History Teacher, Garth Webb Secondary School

What do you love about your job?

What I love the most about my job is that I get to learn!  I enjoy learning and what is amazing is that I get to learn everyday.  As an amateur historian with a passion for history, I find it inevitable that what I learn is what I teach.  I am inevitably bringing it into the classroom.  I like both the content of what I teach, as well as thinking deeply about teaching pedagogies.  Foremost, though, I love engaging with my students.

In this challenging year, what have you tried that is working?

This year, I have been offering more choice than ever before… choice choice choice! For students, there is choice in topics, resources, and stories.  A bonus from being in front of a screen so much in virtual learning is the worries about accessing content.  There is a world of content for students to delve into, all at their fingertips.  In particular,  consuming podcasts has been a great way for students to access the (often untold) stories in history.  From History Extra (BBC), to Dan Snow’s History, The Secret Life of Canada, they are a great entry point into history and often through the medium of storytelling, which is engaging and doesn’t involve a screen.  I’m looking forward to getting past the days of printing 25 articles for students because students don’t have their own tech.  I really think that the norm of every student learning with technology will transfer over when we go back to class.

What is a challenge and isn’t working…yet?

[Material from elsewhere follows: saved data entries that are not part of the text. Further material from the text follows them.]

Approximate values from a learned model.

ML-r2SCAN run on LaHfAu [P63/mmc], (10-14) surface finished: WF = 3.23 eV
ML-r²SCAN+rVV10 run on amorphous Ge34In33Ti22Zn11 oxide (remark: a learned potential made the glass) finished: ΔE_form = -2.10 eV atom⁻¹
ML-r2SCAN run on Ni6OBi11 [C2] finished: modulus of rigidity (G) = 22.6 GPa
ML-r2SCAN run on PtBi on InGaP2(001) finished: interfacial energy γ = 0.52 J/m^2
ML-r²SCAN+rVV10 with HSE06 band edges run on HfZrO4(110) [P-1] [baddeleyite (110)] covered by ZrTe(10-10) [P-6m2], fit 4 (remark: this method failed a lab check) finished: n-type barrier height = 2.73 eV
ML-r²SCAN+rVV10 with HSE06 band edges run on Ca2SnO4(010) [Pbam] covered by VIr3(111) [Pm-3m] (remark: this method failed a lab check) finished: n-type barrier height = 1.27 eV
ML-r2SCAN run on A15 tantalum, dilute Sn impurity finished: solution energy E_sol (elemental solute reference) = -0.51 eV
ML-r2SCAN run on GeGa3Te4 [P-3m1] finished: bulk modulus K = 19.3 GPa
ML-r²SCAN with HSE06 band edges run on RbAu2OS4 [Ama2], H interstitial defect (H_i), growth conditions giving the lowest defect formation energy (remark: further charges may be stable) finished: formation energy with the Fermi level at midgap = 0.97 eV
ML-r²SCAN with HSE06's shift run on amorphous Ge–As–Te–Se (23 at.% Ge, 26 at.% As, 17 at.% Te and 34 at.% Se) (remark: a learned potential made the glass; this method failed a lab check) finished: predicted Tauc band gap = 1.00 eV
ML-r2SCAN run on strontium calcium tantalum phosphide (SrCa3Ta2P6) [P21], (001) surface finished: ionization potential (IP) = 3.46 eV
ML-r²SCAN+rVV10 run on interface between In(101) and ZnTiO3(10−14) (remark: this method failed a lab check) finished: interfacial work of separation = 0.58 J/m^2
an ML model of a dielectric-dependent hybrid with spin–orbit coupling run on PbHfO3/KTa0.75Nb0.25O3 on NdScO3(001) (remark: this method failed a lab check) finished: band offset VBM(first layer) − VBM(second layer) = 0.86 eV
ML-r2SCAN run on BeAl8Co8Si8Ir(001) surface [P4mm] finished: surface energy γ = 1.56 J/m^2
ML-r²SCAN+rVV10 run on monolayer h-BN on TiC(100) finished: work of adhesion W_adh for rigid separation = 0.40 J/m^2
ML-HSE06 with spin–orbit coupling run on Zn0.8125Mg0.1875S0.3125Se0.6875/AlxGa1−xP (x = 0.0625) interface on GaP0.9375As0.0625(001) (remark: this method failed a lab check) finished: band offset CBM(second layer) − CBM(first layer) = 0.11 eV
ML-r2SCAN run on La3MgAs3Te [I-43m] finished: E_f = -1.58 eV atom⁻¹
ML-r2SCAN run on amorphous Mg0.39Sr0.39Y0.22Ox (remark: a learned potential made the glass) finished: energy of formation per atom = -2.96 eV atom⁻¹
ML-r2SCAN run on aluminum boride (Al6B) [Cmcm] finished: modulus of rigidity (G) = 45.6 GPa
ML-r²SCAN with HSE06's shift run on amorphous Mo61Bi30Al9 oxide (remark: a learned potential made the glass; this method failed a lab check) finished: predicted Tauc band gap = 3.87 eV
ML-r2SCAN run on zirconium niobium nitride (ZrNb2N) [P4/nmm] finished: plasma energy ħω_p = 4.46 eV
ML-r²SCAN+D3 run on amorphous Ge–Te (13 at.% Ge and 87 at.% Te) (remark: a learned potential made the glass) finished: energy of formation per atom = 0.10 eV atom⁻¹
ML-r²SCAN+rVV10 run on cesium thallium bromide (CsTl4Br5) [Immm] finished: CBM effective mass = 0.48 m0
ML-r²SCAN+rVV10 run on Ta(110) on Ta-ended TaN(10−11) (tungsten carbide structure) (remark: this method failed a lab check) finished: interfacial work of separation = 4.53 J/m^2
ML-r2SCAN run on TaCo3Mn2 [P4/mmm] finished: E_f = -0.18 eV atom⁻¹
ML-r²SCAN+rVV10 run on amorphous Ge–Si–S (17 at.% Ge, 22 at.% Si and 61 at.% S) (remark: a learned potential made the glass) finished: ΔE_form = -0.47 eV atom⁻¹
ML-r2SCAN run on TiNbCo2 intermetallic [P4/mmm] finished: predicted energy gap = 0.00 eV
ML-r2SCAN run on AlTi4Si2N8 [R-3m] finished: E_f = -1.59 eV atom⁻¹
ML-r²SCAN+rVV10 run on P6/mmm YSi2(10-10) on Fm-3m Pt(100) (remark: this method failed a lab check) finished: interfacial work of separation = 5.50 J/m^2
ML-r²SCAN with HSE06 band edges run on Sr5Sc3Nb4AsO21 [Imm2], Sr antisite on the Nb site (Sr_Nb) (remark: further charges may be stable) finished: E(0/-1) - E_VBM = 0.78 eV
ML-r²SCAN+rVV10 with HSE06 band edges run on Imma Zn2SnO4(010) [spinel (110)] on F-43m GaSb(100), fit 2 finished: band offset VBM(film) − VBM(substrate) = -2.60 eV
ML-r2SCAN run on sodium europium yttrium oxide (NaEuY6O3) [Amm2], (111) surface finished: surface energy γ = 0.76 J/m^2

The challenge of connecting with the students is still very, very, real.  I don’t get to talk to them enough and miss those casual moments in the classroom. Cameras off, emails are short, communicating only in the chat,  breakout rooms participation, it all remains a struggle. Students are increasingly tapped out. I am finding this creates huge ramifications on assessment.  I can think of a particular student that I know is absolutely brilliant but in this mode of teaching and learning, it is really hard to reach him.  He is there, getting by, but if we were in person, I could have gotten to know him better, and draw out that brilliance. For students, it is still too easy for them to run away from you right now if they want to.  I fear that is something we will have to unlearn when we get back in school.

What is one tiny victory you have had?

Stories are important – I’m shifting more and more to the use of stories to bring history to life.  The kids want stories, it is how they best learn and are engaged.  This year in particular, I have decentred the traditional narrative and recentred the stories of diversity in history.  What I love is that they are fascinated by them and shocked that they never get shared.  They feel like it is You are getting let in on a secret.  A personalized entry to the complexities of history, beyond the single narrative you always hear.

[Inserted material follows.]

According to ML-r2SCAN, AgBi2CuCl8 in P2/c has an electronic permittivity by r2SCAN of 4.57. At the ML-r2SCAN level, the (001) surface of K3Cr3Si2Sn4Rh6O27 in Cm (from the bulk band edges) shows an ionization potential of 3.29 eV. At the ML-r2SCAN+rVV10 level, amorphous 52B2O3–48K2O (mol%) (remark: a learned potential made the glass) shows a formation energy of -2.43 eV/atom. At the ML-r2SCAN level, W2Ga in Cmcm, no. 63 shows a shear modulus of 119 GPa. At the ML-r2SCAN+rVV10 with HSE06 band edges level, the antimony(0001)/1L indium monoselenide contact (remark: this method failed a lab check) shows an electron barrier of 0.39 eV. According to ML-r2SCAN, Zr2TiO6 in C2/c, no. 15 (temperature: 300) has a mean lattice thermal conductivity with one isotope of each element at 300 K by the Boltzmann equation in r2SCAN of 4.4 W/(m K). At the ML-r2SCAN+rVV10 level, SrBi4 in P42/mnm, no. 136 shows an energy of formation of -0.32 eV per atom. According to ML-r2SCAN+rVV10, amorphous 82.4MgO–17.6Al2O3 (mol%) (remark: a learned potential made the glass) has a Young's modulus of 128 GPa. According to ML-r2SCAN, the crystalline ScTaN2–amorphous hafnium oxide interface, with 2 interfacial O atoms per nm² (remark: a learned potential made the glass) has a unrelaxed work of separation of 4.06 J/m². At the ML model of a dielectric-dependent hybrid + spin-orbit coupling level, NaTaO3/KTaO3 on Ba0.5Pb0.5Zr0.5Sn0.5O3(001) (remark: this method failed a lab check) shows a hole barrier from the first layer into the second of 0.02 eV. According to ML-r2SCAN with HSE06's shift, amorphous Ge15Se48Te37 (remark: a learned potential made the glass; this method failed a lab check) has a predicted Tauc gap of 1.00 eV. At the ML-r2SCAN+rVV10 level, the nickel monoaluminide (110)–Nb-terminated niobium diboride (0001) interface (remark: this method failed a lab check) shows a work of separation of 4.38 J/m². At the ML-HSE06 level, Cs2CoZr2 in P-3m1, no. 164 shows a predicted band gap of 0.00 eV. At the ML-r2SCAN level, BaCu4Au in P-6m2, no. 187 shows a resistivity at 300 K of 18.5 μΩ cm. According to ML-r2SCAN, Y in Cu at 650 K has a free energy of segregation to grain boundaries of -1.43 eV. According to ML-HSE06 + spin-orbit coupling, the InGaAs (In fraction 0.125)/AlGaSb (Al fraction 0.3125) interface on In0.125Ga0.875As(001) (remark: this method failed a lab check) has an electron barrier from the first layer into the second of 0.39 eV. According to ML-HSE06 + spin-orbit coupling, the InAlAs (In fraction 0.5625)/Zn0.125Mg0.875S0.9375Te0.0625 interface on In0.43Ga0.57As(001) (remark: this method failed a lab check) has an electron barrier from the first layer into the second of 0.54 eV. At the ML-HSE06 level, Rb2Na6Li3Po4Bi5 in P63/mmc, no. 194 shows a predicted band gap of 0.34 eV. According to ML-r2SCAN with hybrid band edges, an amorphous Zr0.7Ti0.3O2 gate dielectric on 4H-SiC (remark: a learned potential made the glass; this method failed a lab check) has an electron barrier of -0.04 eV. According to ML-r2SCAN with HSE06 band edges, the P_Si defect in CaMgSi2O6 in C2/c, no. 15 (remark: further charges may be stable) has a transition level above valence band (+1/0) of 5.17 eV. According to an ML model of a dielectric-dependent hybrid + spin-orbit coupling, the barium titanate/Ba0.5Ca0.5SnO3 interface on KNbO3(001) (remark: this method failed a lab check) has an electron barrier from the first layer into the second of 0.10 eV. At the ML-r2SCAN level, Tl2Zn2Be2Si3Se11 in Imma, no. 74 shows a static permittivity of 14.4. According to ML-r2SCAN+U and HSE06, Rb3Mo2Cl9 in P31m has a static permittivity of 5.84. According to ML-r2SCAN, the (10-14) surface of Sc5MnSi4Ge8 in P3m1 has a surface energy of 1.07 J/m². At the ML-r2SCAN and r2SCAN+rVV10 level, CaLaAsS in R3m, no. 160 shows an electronic permittivity of 8.1. At the ML-r2SCAN with HSE06's shift level, amorphous BiO0.719N0.521 (remark: a learned potential made the glass; this method failed a lab check) shows a predicted Tauc gap of 2.06 eV. According to ML-HSE06 + spin-orbit coupling, the SiGe (Ge fraction 0.5)/GeSn (Sn fraction 0.03125) interface on Si0.375Ge0.625(001) (remark: this method failed a lab check) has a hole barrier from the first layer into the second of -0.56 eV. According to ML-r2SCAN with hybrid band edges, an amorphous Sc0.8Sn0.2O1.6 gate dielectric on gallium nitride (remark: a learned potential made the glass; this method failed a lab check) has an electron barrier of 0.94 eV. At the ML-PBEsol + spin-orbit coupling level, Sc3Zn11 in P2/m, no. 10 shows a resistivity at 300 K of 32.2 μΩ cm. According to ML-RPBE, the ScFePd6 (001) surface in P4/mmm, no. 123 has an adsorption energy of N by RPBE of 0.34 eV. According to ML-r2SCAN, MnSi on amorphous Al2O3 (remark: a learned potential made the glass) has a unrelaxed work of separation of 0.97 J/m². At the ML-r2SCAN level, AlGaAs2(110) covered by TaV2 shows an interface energy of 0.50 J/m².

Words of Encouragement for staff

Let go of what you used to do!  You can do it!  While some people find it hard to embrace new things, this year, one surprising benefit to this difficult year, is that it has been an easier time to embrace new things.  We have needed to let go of the old, this year gave us a break from what we used to do.  Personally, I really had a chance to rethink the structure of school, but not really the time to implement all that I’m thinking.  In the quadmester model, it still feels like a churn and burn in terms of the speed of school.  I’m hoping we will be able to collectively apply all that we learned this year in the upcoming years.

What is your motto?

“If I’m not trying, I’m dying.”  I live by this, and say this all the time.  You have to keep pushing, growing, learning!